A woman with long black braids sits, leaning towards the camera. She's wearing gold hoops, a gold nose ring and a black camisole. She is sitting in a room with blue grey walls.

Crystal Kayiza

Brooklyn, NY

Crystal Kayiza was raised in Oklahoma and is now a Brooklyn-based filmmaker. As a director, her work reimagines the aesthetics used to tell stories about Black folks across generations and landscapes. Named one of Filmmaker Magazine‘s “25 New Faces of Independent Film,” she is a recipient of a 2021 Creative Capital Award,  the Sundance Ignite Fellowship, Jacob Burns Film Center Woman Filmmaker Fellowship, and Points North Institute North Star Fellowship. Her film, Edgecombe, which received the 2018 Gold Plaque at the Chicago International Film Festival, was an official selection of the 2019 Sundance Film Festival where it was acquired for distribution by PBS. Her most recent film, See You Next Time, which aired on Starz, was an official selection of the 2020 Sundance Film Festival and was released by the New Yorker.
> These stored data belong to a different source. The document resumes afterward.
Zn 6.174 4.214 2.89
O 1.972 7.825 3.13
O 5.838 10.863 3.387
O 4.493 4.875 3.468
O 10.456 5.936 3.648
Ga 1.605 9.617 3.564
Zn 4.222 0.938 3.704
Zn 8.133 2.457 3.833
In 0.096 3.85 3.787
O 10.32 9.306 3.917
O 1.217 0.631 4.083
O 7.658 6.001 4.537
In 9.119 7.614 4.513
In 10.184 0.392 4.578
O 1.984 4.002 4.593
In 5.783 7.198 4.763
Ga 6.831 10.393 4.832
O 3.667 6.824 4.946
O 6.765 3.28 5.025
O 7.288 8.666 4.985
O 8.16 0.695 5.215
O 10.183 2.647 5.191
O 3.732 1.742 5.381
O 2.055 9.443 5.425
In 3.637 4.812 5.555
Ga 7.256 4.818 5.889
In 2.01 0.635 6.075
Zn 5.42 2.174 6.058
Ga 2.988 8.019 6.116
O 5.958 0.105 6.31
O 5.63 5.609 6.322
O 9.909 7.531 6.468
O 10.951 10.753 6.481
O 4.75 8.478 6.701
Zn 0.38 8.811 6.766
Ga 10.619 3.072 6.935
Ga 7.726 0.992 7.073
O 0.062 4.785 7.42
O 8.328 4.905 7.391
O 1.812 7.445 7.39
Ga 4.866 10.153 7.457
O 0.99 1.94 7.582
O 3.265 4.505 7.578
Ga 9.749 6.116 7.586
O 6.456 2.261 7.696
Zn 5.545 6.973 7.729
O 3.127 10.729 7.689
O 9.178 2.182 7.755
O 8.444 10.595 8.036
Zn 1.728 5.627 8.097
In 10.383 0.398 8.421
O 7.183 7.287 8.684
O 0.58 9.543 8.821
In 7.783 3.478 8.927
O 5.739 10.429 9.023
Zn 2.022 2.296 9.132
Ga 2.361 10.008 9.242
Ga 4.188 4.544 9.264
O 4.493 6.453 9.251
O 10.244 6.695 9.321
In 7.543 9.212 9.259
Zn 5.492 1.397 9.437
O 3.932 2.682 9.527
O 6.083 4.49 10.002
O 3.627 8.918 9.99
O 2.376 5.415 10.093
Ga 10.883 8.356 10.077
O 2.13 0.483 10.258
O 7.16 1.973 10.288
O 10.073 0.931 10.376
Ga 3.132 7.154 10.536
O 9.005 3.987 10.579
In 6.309 6.611 10.557
O 9.251 9.044 10.59
Ga 9.607 5.714 10.772
O 1.349 2.783 10.902
O 1.381 7.915 11.066
O 6.46 8.791 11.082
Ga 4.892 9.85 11.111
O 5.028 0.677 11.291
In 8.316 0.674 11.377
Zn 0.631 0.618 11.533
In 3.365 1.86 11.554
Ga 1.684 4.428 11.625
O 8.161 6.458 11.609
Zn 6.734 3.344 11.713
O 10.978 5.241 11.893
O 4.519 6.764 11.867
O 3.495 3.945 12.102
In 9.836 3.263 12.457
O 0.24 9.943 12.516
In 8.574 8.454 12.551
O 4.203 9.431 12.79
O 7.911 2.178 12.904
Ga 4.442 5.25 12.885
Ga 1.034 8.343 12.967
O 8.071 10.505 13.023
O 10.766 1.57 13.111
O 6.168 4.548 13.136
O 2.614 1.026 13.294
O 1.99 6.716 13.443
O 10.372 7.493 13.362
O 1.173 3.933 13.537
Zn 5.501 8.29 13.508
Zn 7.725 5.808 13.732
O 7.194 7.64 13.835
Zn 10.242 10.733 13.924
O 9.346 4.641 13.969
Hf 0.21 5.732 14.129
Zn 3.227 10.341 14.148
Hf 1.4 2.138 14.443
Hf 7.413 0.983 14.661
O 4.246 5.553 14.707
O 1.83 8.88 14.741
O 5.631 2.272 15.049
Hf 2.971 7.171 15.271
O 4.695 8.25 15.334
O 0.606 0.288 15.377
Hf 5.631 4.246 15.403
O 8.959 10.912 15.396
O 10.963 2.883 15.737
O 7.302 5.217 15.701
O 6.049 10.842 15.728
O 8.384 2.363 15.773
O 2.874 2.686 15.79
O 1.64 5.67 15.813
O 10.187 6.031 15.905
O 3.274 10.782 16.057
Hf 9.18 4.268 16.184
Hf 4.485 1.293 16.5
Hf 10.052 1.187 16.583
Hf 1.299 9.831 16.735
Hf 5.851 9.037 16.792
O 7.538 8.069 16.906
O 2.4 7.866 17.136
O 10.828 8.266 17.138
O 5.326 4.227 17.326
Hf 0.607 6.415 17.439
Hf 1.717 3.308 17.452
O 1.072 1.369 17.574
O 10.876 4.314 17.596
O 10.35 10.542 17.824
O 5.107 7.386 17.895
O 5.783 1.45 18.029
O 8.322 4.604 17.97
Hf 6.763 6.081 18.148
Hf 9.05 8.766 18.124
O 9.397 1.999 18.328
O 3.403 2.275 18.26
O 2.28 10.179 18.403
O 5.088 9.888 18.535
O 2.086 5.159 18.564
O 7.9 10.39 18.604
Hf 3.532 8.482 19.002
Hf 5.161 3.195 19.15
O 8.107 7.166 19.186
O 0.983 2.542 19.326
Hf 9.893 3.815 19.327
O 10.585 6.08 19.307
Hf 2.456 0.871 19.645
Hf 9.581 0.437 19.65
O 5.817 5.254 19.681
O 1.646 7.762 19.696
Hf 6.251 0.229 19.756
O 9.959 8.865 19.988
O 6.783 2.455 20.149
O 4.481 1.25 20.347
Hf 1.399 5.777 20.381
O 0.456 0.173 20.535
O 8.612 4.782 20.536
O 2.945 9.924 20.648
O 4.251 7.577 20.658
O 9.598 2.244 20.807
O 4.112 3.814 20.789
Hf 9.262 6.695 20.901
O 8.057 0.181 20.958
O 0.314 4.187 20.957
Hf 0.788 9.118 21.03
O 5.954 9.897 21.44
O 2.266 1.904 21.482
Hf 4.682 5.693 21.582
Hf 7.561 3.475 21.691
Hf 0.369 2.278 21.83
O 0.162 7.052 21.754
O 7.88 7.809 21.848
O 2.562 5.935 22
Hf 4.149 9.207 22.245
Hf 4.11 2.302 22.316
O 6.526 5.159 22.268
Hf 7.871 9.757 22.395
O 2.058 8.684 22.622
O 10.039 9.556 22.559
O 4.039 0.198 22.848
O 6.16 2.384 22.86
O 8.975 5.662 22.876
O 5.084 7.356 23.089
O 4.153 4.264 23.21
O 8.684 2.903 23.286
O 0.559 0.819 23.431
Hf 1.521 6.949 23.447
O 0.393 3.379 23.538
Hf 7.245 6.69 23.541
O 8.488 0.1 24.021
O 7.248 8.732 24.121
O 3.256 2.096 24.304
Hf 9.686 4.41 24.345
Hf 10.379 10.418 24.354
O 3.944 9.239 24.515
O 6.107 0.284 24.568
Hf 7.28 1.986 24.576
O 0.093 6.011 24.615
O 2.946 6.322 24.71
Hf 4.11 0.218 24.867
O 5.888 5.81 24.879
O 0.586 8.623 24.88
Hf 1.183 2.055 24.981
Hf 4.002 4.332 25.172
O 8.473 6.317 25.281
Hf 4.578 7.396 25.305
O 5.572 3.045 25.715
O 8.249 3.573 25.652
Hf 7.26 10.007 25.783
O 10.773 0.811 25.914
O 10.748 3.348 25.933
Hf 10.139 7.265 25.865
O 9.286 9.243 25.911
O 2.263 3.672 26.009
O 2.362 0.359 26.107
Zn 6.877 4.837 26.236

A periodic cell (Ga20Hf40In20O161Zn20, charge -1, net moment 1 μB), relaxed in r2SCAN:
261
Lattice="11 0 0 0 11 0 0 0 26.3517" pbc="T T T"
O 7.903 1.036 0.071
O 6.059 8.39 0.11
In 1.727 9.3 0.235
O 4.384 5.703 0.441
O 5.188 0.086 0.48
Ga 0.879 4.333 0.707
O 3.444 8.258 0.674
In 9.56 2.151 0.893
O 10.375 5.587 0.869
Zn 5.232 2.026 1.001
O 0.206 7.952 1.118
O 7.623 9.772 1.539
Zn 6.972 7.488 1.597
O 7.179 5.418 1.687
In 4.842 9.562 1.824
O 0.737 10.287 1.847
In 1.877 1.036 1.884
In 9.69 9.553 1.855
O 0.743 2.837 1.978
O 1.838 5.362 1.986
Zn 7.267 0.6 2.057
O 3.647 2.152 2.191
Ga 8.997 5.506 2.217
In 3.637 6.595 2.206
O 8.78 7.447 2.306
O 6.612 2.421 2.371
Ga 0.649 6.766 2.475
O 9.256 0.852 2.645
O 9.218 3.659 2.637
O 5.356 7.744 2.791
O 3.192 10.445 2.827
Zn 2.945 3.769 2.902
Zn 6.185 4.215 2.914
O 1.978 7.829 3.128
O 5.833 10.862 3.39
O 4.494 4.882 3.469
O 10.451 5.926 3.636
Ga 1.602 9.621 3.571
Zn 4.217 0.936 3.711
In 0.089 3.838 3.787
Zn 8.129 2.457 3.854
O 10.314 9.29 3.923
O 1.203 0.633 4.084
O 7.641 5.998 4.546
In 9.105 7.602 4.519
In 10.168 0.379 4.587
O 1.976 4.001 4.58
In 5.771 7.202 4.769
Ga 6.816 10.394 4.844
O 3.653 6.829 4.947
O 6.748 3.288 5.029
O 7.277 8.667 4.985
O 8.141 0.699 5.221
O 10.162 2.648 5.193
O 3.712 1.744 5.38
O 2.041 9.449 5.426
In 3.619 4.818 5.56
Ga 7.236 4.821 5.905
In 1.987 0.643 6.082
Zn 5.394 2.184 6.067
Ga 2.966 8.022 6.117
O 5.931 0.109 6.314
O 5.605 5.611 6.322
O 9.884 7.524 6.479
O 10.93 10.748 6.484
O 4.723 8.493 6.699
Zn 0.355 8.806 6.779
Ga 10.587 3.076 6.944
Ga 7.692 1.004 7.081
O 0.031 4.788 7.423
O 8.296 4.906 7.411
O 1.787 7.441 7.384
Ga 4.829 10.167 7.464
O 0.959 1.942 7.588
O 3.232 4.5 7.573
Ga 9.716 6.117 7.611
O 6.424 2.271 7.702
Zn 5.501 6.978 7.723
O 3.089 10.738 7.698
O 9.145 2.188 7.76
O 8.406 10.601 8.035
Zn 1.697 5.624 8.104
In 10.348 0.398 8.42
O 7.139 7.298 8.669
O 0.538 9.544 8.823
In 7.747 3.48 8.949
O 5.695 10.449 9.033
Zn 1.98 2.297 9.15
O 4.443 6.455 9.236
Ga 4.146 4.543 9.268
In 7.493 9.22 9.255
Ga 2.316 10.015 9.252
O 10.196 6.682 9.351
Zn 5.435 1.412 9.46
O 3.886 2.687 9.546
O 6.04 4.497 9.998
O 3.586 8.922 9.982
O 2.337 5.403 10.093
Ga 10.828 8.367 10.088
O 2.097 0.486 10.276
O 7.109 1.972 10.301
O 10.042 0.945 10.368
In 6.26 6.618 10.537
Ga 3.083 7.152 10.518
O 8.953 3.969 10.622
O 9.188 9.046 10.579
Ga 9.559 5.695 10.806
O 1.308 2.788 10.918
O 1.339 7.899 11.038
O 6.404 8.792 11.076
Ga 4.842 9.859 11.105
O 4.965 0.686 11.313
In 8.287 0.666 11.358
Zn 0.596 0.644 11.543
In 3.305 1.875 11.596
O 8.098 6.459 11.599
Zn 6.712 3.338 11.735
Ga 1.642 4.427 11.657
O 4.475 6.782 11.847
O 10.939 5.218 11.923
O 3.435 3.959 12.117
O 0.182 9.918 12.434
In 9.826 3.237 12.513
In 8.512 8.426 12.545
O 4.143 9.446 12.786
O 7.898 2.152 12.91
Ga 4.39 5.274 12.865
Ga 0.979 8.337 12.935
O 8.032 10.48 12.989
O 10.804 1.56 13.128
O 6.068 4.503 13.146
O 2.592 1.123 13.39
O 1.922 6.714 13.411
O 10.317 7.493 13.358
Zn 5.438 8.306 13.502
O 1.133 3.92 13.624
Zn 7.55 5.782 13.745
O 7.12 7.636 13.844
O 9.218 4.69 13.924
Zn 10.168 10.716 13.859
Hf 0.147 5.725 14.13
Zn 3.162 10.382 14.119
Hf 7.314 0.963 14.631
Hf 1.406 2.148 14.638
O 4.171 5.623 14.672
O 1.798 8.899 14.688
O 5.589 2.218 15.025
Hf 2.91 7.225 15.235
O 0.452 0.157 15.302
O 4.647 8.287 15.344
O 10.508 2.901 15.403
O 8.836 10.87 15.374
Hf 5.331 4.161 15.451
O 7.088 5.13 15.697
O 5.969 10.81 15.737
O 8.184 2.313 15.831
O 3.162 2.939 15.849
O 1.58 5.76 15.778
O 10.093 5.984 15.914
O 3.13 10.915 16.006
Hf 8.972 4.279 16.107
Hf 9.913 1.177 16.495
Hf 4.506 1.25 16.533
O 0.91 2.008 16.683
Hf 1.244 9.819 16.704
Hf 5.842 9.005 16.786
O 7.517 8.005 16.922
O 2.369 7.94 17.128
O 10.763 8.262 17.11
O 5.273 4.248 17.407
Hf 0.532 6.393 17.399
O 10.975 4.268 17.555
Hf 1.948 3.393 17.704
O 10.489 10.647 17.793
O 5.078 7.401 17.91
O 8.314 4.631 17.955
O 5.881 1.464 18.051
Hf 6.733 6.088 18.127
Hf 9.033 8.751 18.131
O 9.423 1.993 18.295
O 3.489 2.125 18.284
O 2.212 10.342 18.367
O 5.071 9.932 18.495
O 7.947 10.408 18.532
O 2.119 5.289 18.58
Hf 3.5 8.529 18.997
O 1.162 2.357 19.248
Hf 5.267 3.176 19.195
Hf 9.929 3.792 19.25
O 8.104 7.184 19.201
O 10.57 6.118 19.275
Hf 9.679 0.433 19.635
Hf 6.329 0.233 19.734
O 5.847 5.279 19.702
O 1.626 7.848 19.717
Hf 2.587 0.849 19.769
O 9.968 8.996 19.955
O 6.883 2.49 20.19
O 4.605 1.269 20.413
Hf 1.379 5.863 20.392
O 8.642 4.754 20.473
O 0.51 0.189 20.62
O 4.242 7.58 20.63
O 3.027 9.929 20.63
O 9.686 2.237 20.757
O 4.149 3.805 20.782
O 8.12 0.157 20.918
O 0.355 4.2 20.865
Hf 9.249 6.633 20.886
Hf 0.754 9.157 21.071
O 6.006 9.879 21.425
O 2.346 1.913 21.561
Hf 4.691 5.703 21.56
Hf 7.638 3.526 21.738
Hf 0.437 2.312 21.791
O 0.137 7.059 21.75
O 7.942 7.796 21.869
O 2.561 5.944 21.996
Hf 4.198 9.202 22.246
O 6.53 5.176 22.259
Hf 4.185 2.324 22.353
Hf 7.912 9.752 22.382
O 2.083 8.695 22.61
O 10.08 9.547 22.569
O 8.947 5.556 22.834
O 4.091 0.195 22.86
O 6.228 2.422 22.893
O 5.105 7.355 23.069
O 4.174 4.279 23.212
O 8.774 2.847 23.281
O 0.577 0.83 23.431
O 0.449 3.399 23.516
Hf 7.249 6.689 23.544
Hf 1.543 6.966 23.452
O 8.515 0.095 24.013
O 7.25 8.745 24.108
O 3.312 2.105 24.337
Hf 9.721 4.396 24.339
Hf 10.409 10.431 24.364
O 3.976 9.234 24.511
O 6.136 0.302 24.59
Hf 7.351 1.973 24.578
O 0.099 6.02 24.586
O 2.956 6.334 24.707
Hf 4.14 0.211 24.879
O 5.9 5.82 24.887
O 0.61 8.626 24.883
Hf 1.214 2.057 24.965
Hf 4.012 4.332 25.178
O 8.497 6.347 25.231
Hf 4.592 7.399 25.316
O 8.257 3.597 25.613
O 5.588 3.076 25.754
Hf 7.279 10.004 25.785
O 10.815 0.801 25.92
O 10.761 3.326 25.914
Hf 10.154 7.267 25.853
O 9.303 9.245 25.91
O 2.268 3.684 26.008
O 2.386 0.35 26.108
Zn 6.848 4.791 26.246

A periodic cell (Ga20Hf40In20O161Zn20), relaxed in r2SCAN:
261
Lattice="11 0 0 0 11 0 0 0 26.3517" pbc="T T T"
O 7.854 1.042 0.054
O 6.044 8.395 0.108
In 1.716 9.311 0.234
O 4.38 5.705 0.435
O 5.168 0.084 0.46
Ga 0.869 4.342 0.718
O 3.431 8.264 0.667
In 9.503 2.176 0.88
O 10.374 5.604 0.895
Zn 5.228 2.024 0.991
O 0.2 7.968 1.116
O 7.618 9.78 1.533
Zn 6.971 7.506 1.602
O 7.173 5.432 1.696
In 4.83 9.567 1.817
O 0.734 10.3 1.845
In 1.872 1.046 1.903
In 9.687 9.569 1.857
O 0.759 2.854 1.991
O 1.84 5.372 1.985
Zn 7.258 0.601 2.064
O 3.652 2.156 2.189
Ga 8.987 5.519 2.239
In 3.636 6.599 2.207
O 6.618 2.429 2.345
O 8.78 7.463 2.306
Ga 0.644 6.773 2.469
O 9.247 0.868 2.642
O 9.218 3.669 2.642
O 5.351 7.753 2.79
O 3.191 10.451 2.827
Zn 2.938 3.773 2.898
Zn 6.181 4.211 2.904
O 1.977 7.832 3.126
O 5.836 10.865 3.392
O 4.496 4.88 3.465
O 10.453 5.938 3.645
Ga 1.605 9.62 3.572
Zn 4.221 0.944 3.708
Zn 8.139 2.454 3.844
In 0.093 3.851 3.791
O 10.321 9.302 3.923
O 1.213 0.628 4.09
O 7.657 5.997 4.534
In 9.117 7.612 4.52
In 10.182 0.385 4.592
O 1.983 4.002 4.588
In 5.78 7.194 4.763
Ga 6.827 10.388 4.838
O 3.663 6.82 4.947
O 6.762 3.278 5.022
O 7.285 8.662 4.985
O 8.159 0.686 5.224
O 10.179 2.644 5.194
O 3.731 1.743 5.385
O 2.059 9.442 5.429
In 3.638 4.806 5.555
Ga 7.256 4.815 5.889
In 2.013 0.63 6.081
Zn 5.42 2.167 6.062
Ga 2.987 8.015 6.119
O 5.958 0.095 6.321
O 5.629 5.604 6.322
O 9.906 7.524 6.476
O 10.952 10.742 6.495
O 4.749 8.468 6.708
Zn 0.378 8.803 6.776
Ga 10.618 3.065 6.94
Ga 7.726 0.98 7.081
O 0.061 4.777 7.428
O 8.327 4.898 7.392
O 1.812 7.442 7.396
Ga 4.866 10.142 7.465
O 0.988 1.931 7.587
O 3.267 4.5 7.58
Ga 9.748 6.109 7.592
O 6.455 2.253 7.698
Zn 5.541 6.962 7.733
O 3.129 10.724 7.696
O 9.18 2.171 7.762
Zn 1.729 5.62 8.091
O 8.442 10.59 8.057
In 10.384 0.392 8.434
O 7.183 7.272 8.689
O 0.577 9.529 8.841
In 7.784 3.467 8.922
O 5.732 10.411 9.038
Zn 2.024 2.277 9.134
Ga 2.36 9.994 9.24
Ga 4.191 4.527 9.263
O 4.497 6.437 9.264
O 10.243 6.687 9.333
In 7.545 9.195 9.264
Zn 5.492 1.386 9.437
O 3.93 2.666 9.53
O 6.084 4.473 10.008
O 3.622 8.899 9.987
O 2.371 5.41 10.096
Ga 10.887 8.34 10.097
O 2.135 0.463 10.269
O 7.165 1.956 10.281
O 10.076 0.92 10.396
Ga 3.132 7.142 10.54
O 9.001 3.977 10.579
In 6.307 6.596 10.556
O 9.255 9.037 10.61
Ga 9.605 5.703 10.777
O 1.341 2.759 10.905
O 1.38 7.898 11.106
O 6.459 8.775 11.091
Ga 4.89 9.842 11.1
O 5.04 0.668 11.303
In 8.304 0.645 11.368
Zn 0.637 0.591 11.543
In 3.366 1.835 11.557
Ga 1.687 4.404 11.608
O 8.156 6.442 11.618
Zn 6.733 3.326 11.7
O 10.979 5.217 11.893
O 4.514 6.749 11.885
O 3.5 3.924 12.09
In 9.83 3.232 12.437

Her short narrative film, Rest Stop, was the winner of the 2020 Tribeca CHANEL Through Her Lens Program Grant. Kayiza received a Heartland Emmy Award in 2012 for her film All That Remains, which profiles Boley, Oklahoma, one of the nation’s last all-Black towns. The Gardeners is her first nonfiction feature film.

The Gardeners

Crystal Kayiza is a filmmaker whose work reimagines the aesthetics used to tell stories about Black folks across generations and landscapes.

Artist Bio

The Gardeners follows the Worthy Women of Watkins Street, keepers of one of the oldest Black cemeteries in Mississippi. The feature-length film will live between this life and the next, utilizing the land as a portal into intangible dimensions, including the spirits that keep this group of elder women drawn to their work. As The Gardeners honors the labor of the Worthy Women, it also physically, emotionally, and spiritually invokes the souls laid to rest at Watkins Street Cemetery. Positioning Watkins as a dynamic and emotive central character within the narrative, the space becomes a conduit for an immersive exploration of collective history, aging, memory, and the burden of caring for the forgotten.